Posted on 17 June 2024

Unfair Prejudice Petitions can serve as an invaluable tool for shareholders seeking redress when they perceive actions taken by their co-shareholders/directors to be detrimental to their interests. However, the recent decision in Re HLHP Oriental Food Ltd [2024] EWHC 497 (Ch) is an important reminder of the vital – and most basic - due diligence that should be undertaken before an individual brings a petition on the basis of unfair prejudice pursuant to section 994 of the Companies Act 2006 (CA 2006).

Unfair prejudice petitions

Under section 994(1) CA 2006, a "member" may apply for an Unfair Prejudice Petition if:

  • the company's affairs are being or have been conducted in a manner that is unfairly prejudicial to the interests of members generally or of some parts of its members; or
  • an actual or proposed act or omission of the company (including an act or omission on its behalf) is or would be so prejudicial.

Additionally, section 994(2) CA 2006 extends the right to petition to those who are not a "member" but "to whom shares in the company have been transferred or transmitted by operation of law".
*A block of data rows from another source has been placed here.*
B 1.692 0.978 19.334
B 5.076 0.978 19.334
B 8.459 0.978 19.333
B 0.001 3.908 19.334
B 3.384 3.908 19.334
B 6.767 3.908 19.334
B 1.692 6.838 19.334
B 5.076 6.838 19.333
B 0.001 9.768 19.334
As 8.459 -4.882 21.403
As 3.384 -1.952 21.403
As 6.767 -1.952 21.403
As 1.693 0.978 21.403
As 5.076 0.978 21.403
As 8.459 0.978 21.402
As 0.001 3.908 21.403
As 3.384 3.908 21.403
As 6.767 3.908 21.403
As 1.693 6.838 21.403
As 5.076 6.838 21.402
As 0.001 9.768 21.403
B 6.767 -3.905 22.091
B 1.692 -0.975 22.091
B 5.076 -0.975 22.091
B 8.458 -0.975 22.091
B 0.001 1.955 22.091
B 3.384 1.955 22.091
B 6.768 1.954 22.09
B 1.693 4.885 22.091
B 5.075 4.885 22.09
B 8.459 4.885 22.091
B 0.001 7.814 22.091
B 3.384 7.814 22.091
As 6.766 -3.904 24.159
As 1.693 -0.975 24.159
As 5.076 -0.975 24.158
As 8.459 -0.975 24.158
As 0.001 1.955 24.159
As 3.385 1.956 24.159
As 6.768 1.954 24.158
As 1.693 4.885 24.158
As 5.076 4.886 24.158
As 8.459 4.885 24.16
As 0.001 7.814 24.159
As 3.384 7.814 24.158
B 5.074 -2.927 24.848
B 8.458 -2.927 24.848
B 0.001 0.001 24.849
B 3.385 0.002 24.848
B 1.693 2.932 24.848
B 5.078 2.933 24.846
B 8.459 2.931 24.849
B 0.001 5.859 24.848
B 6.766 5.862 24.849
B 1.693 8.79 24.848
B 6.767 0.002 24.851
B 3.384 5.861 24.851
As 5.072 -2.927 26.939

The case of Re HLHP Oriental Food Ltd

The significance of the wording of the relevant parts of the Companies Act 2006 came to the forefront in the recent case of Re HLHP Oriental Food Ltd, where the parties discovered, imminently before trial of an Unfair Prejudice Petition, that the Petitioners were not named on either of the Respondent companies' register of members, nor were there any stock transfer forms in existence to evidence an intention to transfer to them the shares they had purported to own. Therefore, by virtue of the definitions under sections 994(1) and 994(2), the Petitioners did not have standing to bring their Unfair Prejudice Petition against the Respondent companies.

It transpired, in fact, that the relevant registers of members had been included within the Petitioners' disclosure, albeit within a sub-group of documents, but had only come to the attention of the parties shortly before the trial of the Petition was listed to begin.

As a result of this discovery, on the first day of trial of the Unfair Prejudice Petitions, two applications were presented before Mr Justice Zacaroli. The first was an application by the respondents for permission to withdraw admissions made in the Defence that the Petitioners were members of the Respondent companies. The second was an application brought by the Petitioners for a declaration as to who the legal owners were of the shares in the Respondent companies and a rectification of the relevant registers of members.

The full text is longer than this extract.